The second one I hear is “well, So-and-So lost early enough in the season that they can get themselves back into the national championship game.”
So because a team can work its way up a poll, a team that loses in its conference-title game to a better team will get passed up by a team that lost to a lesser opponent because it did so earlier in the season. Makes sense.

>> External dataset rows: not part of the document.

Simulation summary

[r2SCANh] cubic mercury(II) telluride (F-43m, no. 216): effective isotropic shear modulus μ = 14.8 GPa, isotropic modulus of elasticity E = 39.7 GPa, Poisson's ratio of a randomly oriented polycrystal = 0.342, elastic constant C11 = 53.1 GPa, elastic constant C12 = 36.4 GPa, elastic constant C13 = 36.4 GPa; vs experiment: shear modulus = 14.7 GPa, Young's modulus = 39.4 GPa (290 K, Hill average from single-crystal stiffnesses), Poisson's ratio = 0.35 (290 K, Hill average from single-crystal stiffnesses), C11 = 54.8 GPa (zincblende, 290 K), C12 = 36.6 GPa (zinc blende, 300 K)
[HSEsol] 1T-titanium(IV) selenide: formation energy = -1.30 eV per atom
[DFT-r2SCAN] inverse spinel ferrous orthotitanate (Imma, no. 74): unit-cell edge length a = 5.848 Å, unit-cell parameter b = 5.926 Å, unit-cell parameter c = 8.731 Å
[revPBE+D3] tetragonal calcium wolframate (remark: of the electrons alone, at long wavelengths): refr. index = 1.94, birefringence = 0.0151; vs experiment: refractive index = 1.92 (at 430 nm), size of the birefringence = 0.017 (scheelite, single crystal, natural gem mineral)
[PBE+D3] olivine-type lithium nickel phosphate (remark: D3 may have made this false; the highest polar mode's): zone-center TO phonon frequency = 1082 1/cm
[optB86b-vdW] CaF2 (calcium difluoride) (Fm-3m, no. 225) (remark: without LO-TO splitting): highest-frequency Γ mode without LO–TO splitting = 323 1/cm; vs experiment: highest zone-centre phonon = 320 cm⁻¹ (fluorite, Raman spectroscopy)
[r2SCAN0] B5CdK3O10 (P21/c, no. 14): formation energy = -2.44 eV per atom
[PBE0] Na2SiO3 (disodium metasilicate) (Cmc21, no. 36): unit-cell edge length a = 10.528 Å, unit-cell parameter b = 6.087 Å, unit-cell parameter c = 4.817 Å; vs experiment: a = 10.43, b = 6.02, c = 4.81 Å (diffraction, on the paper's own axes)
[revPBE] 2H-aluminium nitride (remark: the highest of several in any direction): LO phonon frequency at Γ = 872 1/cm; vs experiment: zone-centre LO phonon = 912 cm⁻¹ (hexagonal, single crystal, E1, infrared spectroscopy)
[r2SCAN+rVV10] CdCs2Ge3S8 (P212121, no. 19): cohesion energy = 3.67 eV per atom
[G₀W₀@HSE06] Li2SO4·H2O (P21, no. 4), single point on the r2SCAN geometry: calculated minimum direct energy gap = 10.24 eV
[vdW-DF3-opt2] BaSO4 (Pnma): volume per atom = 14.3 Å^3/atom; vs experiment: volume = 14.44 Å³/atom (diffraction)
[r2SCAN with independent particles and HSE06's gap, at long wavelengths] spinel ZnGa2O4 (Fd-3m), on the r2SCAN structure: refr. index = 1.88, birefringence = 0.000; vs experiment: refractive index = 2.074 (spinel, single crystal, at 300 nm, ellipsometry)
[DFT-r2SCAN] Ru2SiTi (Fm-3m, no. 225): volume per atom = 13.2 Å^3/atom
[optB88-vdW] hexagonal rhenium diboride: unit-cell edge length a = 2.917 Å, unit-cell parameter c = 7.514 Å; vs experiment: a = 2.9, c = 7.478 Å (diffraction)
[HSE06, corrected for spin-orbit coupling] AsK3Se11Ta2 (Cc, no. 9): calculated minimum direct energy gap = 2.06 eV
[SCAN] A15 V3Ge (Pm-3n): elastic constant C33 = 309 GPa, elastic constant C44 = 57.1 GPa, elastic constant C66 = 57.1 GPa; vs experiment: C44 = 72.3 GPa (4.2 K)
[B3LYP] layered LiCoO2 (R-3m): effective isotropic shear modulus μ = 93.1 GPa, isotropic modulus of elasticity E = 233 GPa, Poisson's ratio of a randomly oriented polycrystal = 0.253, elastic constant C11 = 399 GPa, elastic constant C12 = 101 GPa, elastic constant C13 = 57.4 GPa; vs experiment: shear modulus = 80 GPa (pulse-echo ultrasound), Young's modulus = 198 GPa (pulse-echo ultrasound), Poisson's ratio = 0.24 (pulse-echo ultrasound)
[DFT-HSE06] CrF3 (R-3c): calculated band gap = 5.22 eV
[BEEF-vdW] Yb (ytterbium) (Fm-3m, no. 225): volume per atom = 36.8 Å^3/atom; vs experiment: Yb (P63/mmc): volume = 41.63 Å³/atom (diffraction)
[DFT-r2SCAN] ReB4 (P63/mmc): elastic constant C44 = 190 GPa
[DFT-HSE06] Cd3Cs2Te4 (Ibam, no. 72): calculated band gap = 2.42 eV; vs experiment: band gap = 2.45 eV (single crystal, direct, undoped)
[DD-RSH-CAM with spin-orbit coupling] TlPbI3 (thallium lead triiodide) (Cmcm, no. 63), using the r2SCAN-rVV10 relaxed structure: calculated minimum direct energy gap = 2.41 eV; vs experiment: band gap = 2.17 eV (single crystal, UV-vis-IR absorption spectroscopy)
[DFT-PBEsol] γ-copper monobromide (F-43m, no. 216), single point on the r2SCAN geometry (remark: on the structure from r²SCAN, of the electrons alone, at long wavelengths): refr. index = 2.61, birefringence = 0.000; vs experiment: refractive index = 2.09 (at 656 nm)
[DFT-HSE06] Ba8S15Sn4 (Pca21, no. 29): formation energy = -1.63 eV per atom
[SCAN] pyrochlore-type lanthanum zirconium oxide: elastic constant C33 = 283 GPa, elastic constant C44 = 90.9 GPa, elastic constant C66 = 90.9 GPa
[r2SCAN0] chalcopyrite AgGaSe2 (I-42d): elastic constant C33 = 70.0 GPa, elastic constant C44 = 23.8 GPa, elastic constant C66 = 28.0 GPa; vs experiment: C33 = 70.7 GPa (inelastic neutron scattering), C44 = 21.2 GPa (inelastic neutron scattering), C66 = 24.7 GPa (inelastic neutron scattering)
[AM05] half-Heusler HoNiSb: formation energy = -0.94 eV per atom
[optB86b-vdW] Zn2SiO4 (R-3): calculated minimum direct energy gap = 2.86 eV; vs experiment: band gap = 5.4 eV (willemite)
[BEEF-vdW] LuNiC2 (Amm2): compressional wave velocity vp = 5.57 km s⁻¹, S-wave velocity VS = 3.23 km s⁻¹, Debye temp. = 465 K; vs experiment: LuNiC2 (monoclinic CDW superstructure, Cm): Debye temperature = 500 K (single crystal, calorimetric, low temperature specific heat)
[optB86b-vdW] phenacite-type lithium orthomolybdate: compressional wave velocity vp = 4.72 km s⁻¹, S-wave velocity VS = 2.34 km s⁻¹, Debye temp. = 324 K
[vdW-DF2] EuPd2Si2 (I4/mmm, no. 139): spin magnetic moment of Eu = 6.72 Bohr magnetons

Maybe I can put it better. For this argument’s sake, let’s say a team like Oklahoma would have lost to Missouri (an unranked team) in the third game of the season this year, but then won the rest of the games it played this season. Meanwhile, let’s say a team like Alabama goes undefeated until the SEC championship game, where it gets beat by a top-10 team. If either of these two teams were to get a shot at the national title game, guess who it would be? That’s right, Oklahoma. Why? Because they lost earlier in the season. It matters not that the Sooners would have lost to an inferior opponent than the Crimson Tide. They lost earlier, so they would have climbed back into the conversation, while ‘Bama would have lost on the last game of the season, so it would drop out of the conversation with no time to climb back into it.
If I had every column inch of this newspaper, we could talk more about how ludicrous the poll system is as a means of determining a national champion, but I don’t. Maybe we need a playoff or a plus-one system. Who knows, but there has to be some other way to figure this all out other than a popularity contest.